22. The system of claim 18, further comprising:

a computer system to enable development of software for use on the network processor, the computer system including: a compiler operable to compile a source code program into an object code program, the compiler being operable to inline said plurality of instances of the first interface into the object code program.

23. A method for performing dynamic resource adaptation, the method comprising:

identifying a selected interface implementation;

removing one or more other interface implementations from a first code image to form a second code image that includes the selected interface implementation;

using the second code image to perform one or more network processing tasks.

24. The method of claim 23, in which the first code image contains a switch statement that includes the selected interface implementation and the one or more other interface implementations, the method further comprising:

removing the switch statement from the first code image.
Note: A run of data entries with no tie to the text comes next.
Simulation summary

[r²SCAN+rVV10 with HSE06 band edges] BiS2 (C2/m), P on S's site, site 4i at 0.42 0 0.47, in the growth that favours it most (remark: further charges may be stable): formation energy in the +3 charge state with the Fermi level at the valence band maximum = 0.52 eV, formation energy in the +2 charge state with the Fermi level at the valence band maximum = 1.15 eV, formation energy in the +1 charge state with the Fermi level at the valence band maximum = 1.56 eV, formation energy in the -1 charge state with the Fermi level at the valence band maximum = 2.66 eV
[HSE] Ba₂LaNb₀.₂₅Bi₀.₇₅O₆ (C2/m), chemically disordered alloy: calculated energy band gap = 3.70 eV
[HSE] B4 zinc oxide, nearest-neighbor F_{O}–Cu_{Zn} pair: E(+/0) - E_VBM = 2.11 eV, E_CBM - E(+/0) = 0.43 eV
[HSE] ordered Sc₀.₁₂₅Ga₀.₈₇₅N (Cm), Si_{Ga}, site 4b at 0.25 0.25 0.5: E(+/0) - E_VBM = 3.36 eV, E_CBM - E(+/0) = 0.03 eV
[r²SCAN] α-aluminum oxyhydroxide, V_{O}⁰, site 4c at 0.45 0.25 0.3, O-rich: unrelaxed formation energy E_f = 7.10 eV, total moment difference (final − initial) = 0.0 μB
[r²SCAN+U] CoTiO3 (R-3), neutral O vacancy, O-rich: formation energy E_f = 5.80 eV
[r²SCAN with HSE06 band edges] ZnGaAlO₄ (Imma), Ga_{Al}, in the growth that favours it most: E_form (E_F at midgap) = 0.08 eV
[HSE] LiBa₂Cu₃O₆ (Fmmm), (001) slab, outermost layer 2 Ba, subsurface 2 O, from the bulk band edges (remark: The ionisation energy lies outside the usual range, so it may be wrong): E_vac − E_VBM = 1.31 eV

Q: What does GGA-PBEsol give for trigonal Ga$_{3}$PAsSb (P3m1, No. 156)?
A: The density of states within about 0.2 eV of the Fermi level is 0.032 states/eV per atom, the shear modulus (Hill average) is 38.73 GPa, the Young's modulus (Hill average) is 97.04 GPa, the elastic constant C11 is 121.0 GPa, the elastic constant C12 is 40.20 GPa and the elastic constant C13 is 32.17 GPa.

Measurements on TaS2 (P63/mmc) find a work function of 5.6 eV.
Task: estimate the PBE+D3(BJ) result for a two-dimensional structure of 3R-TaS$_{2}$ (R3m, No. 160) (3-layer-thick film).
Answer: work function 5.97 eV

{"compound": "AsCd2EuSb", "space_group": "P-3m1", "system": "2 + 2 superlattice", "method": "PBE", "volume [Å³ per atom]": 27.9}
{"compound": "CHfNZr", "space_group": "P3m1", "system": "4 + 4 superlattice", "method": "PBEsol", "volume [Å³ per atom]": 12.1}
{"compound": "AgCo", "space_group": "P-6m2", "method": "PET-OMat-S (machine-learned potential)", "formation energy [eV per atom]": 0.44}
{"compound": "Hf2Co4SiGe", "space_group": "P4/mmm", "system": "1 + 1 superlattice", "method": "MACE-MPA-0 (machine-learned potential)", "shear modulus (Hill average) [GPa]": 71.62, "Young's modulus (Hill average) [GPa]": 190.4, "elastic constant C11 [GPa]": 261.9, "elastic constant C12 [GPa]": 136.2, "elastic constant C13 [GPa]": 141.8, "elastic constant C33 [GPa]": 312.6}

Computed values

We ran HSE06+rVV10 on r2SCAN+rVV10 geometries on isolated V atom on substrate-free 1T-HfS2 single layer with a cross-layer S vacancy pair on nearest-neighbour top and bottom sites (landing site, 46 atoms in the sheet supercell) (remark: the spin state depends on the k-mesh) and found that its E_HOMO vs. vacuum level on the side with the atom is -4.96 eV and its lowest unoccupied level relative to vacuum on the atom side is -4.64 eV.
When a Cl atom (bonded to 2 Hf of the surface) of reacted Si2Cl6 (split into Cl4Si2 (on Hf and O) and 2 × Cl (on Hf)) on clean monoclinic HfO2(-111) surface (adsorbed at a surface density of 0.76 × 10¹⁴ per cm²) is calculated with HSE06 ΔSCF on r2SCAN+rVV10 geometries (remark: not checked against measurements; other products may be lower), the ΔEB(Cl 2p3/2) relative to Si-bonded Cl in Si2Cl6 gas is -3.00 eV.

25. The method of claim 23, in which removing of the one or more other interface implementations is performed by a linker.

26. A system comprising:

a switch fabric; and

one or more line cards comprising: one or more physical layer components; and one or more network processors, at least one of said network processors comprising: a processing core; one or more microengines; and a memory unit, the memory unit including code that, when executed by the processing core, is operable to cause the network processor to perform actions comprising: detecting a first condition; identifying a first instance of a first interface suitable for handling the first condition; selecting the first instance of the first interface from a plurality of instances of the first interface; generating a code image that includes the first instance of the first interface; and loading the code image into one or more of the microengines for execution.

27. A system as in claim 26, in which the memory unit further includes a linker, the linker being operable to interpret a switch statement and to remove unselected instances of an interface from the switch statement.

28. A system as in claim 26, in which the memory unit further includes an instance resolver, the instance resolver including the code for detecting a first condition and identifying a first instance of a first interface suitable for handling the first condition.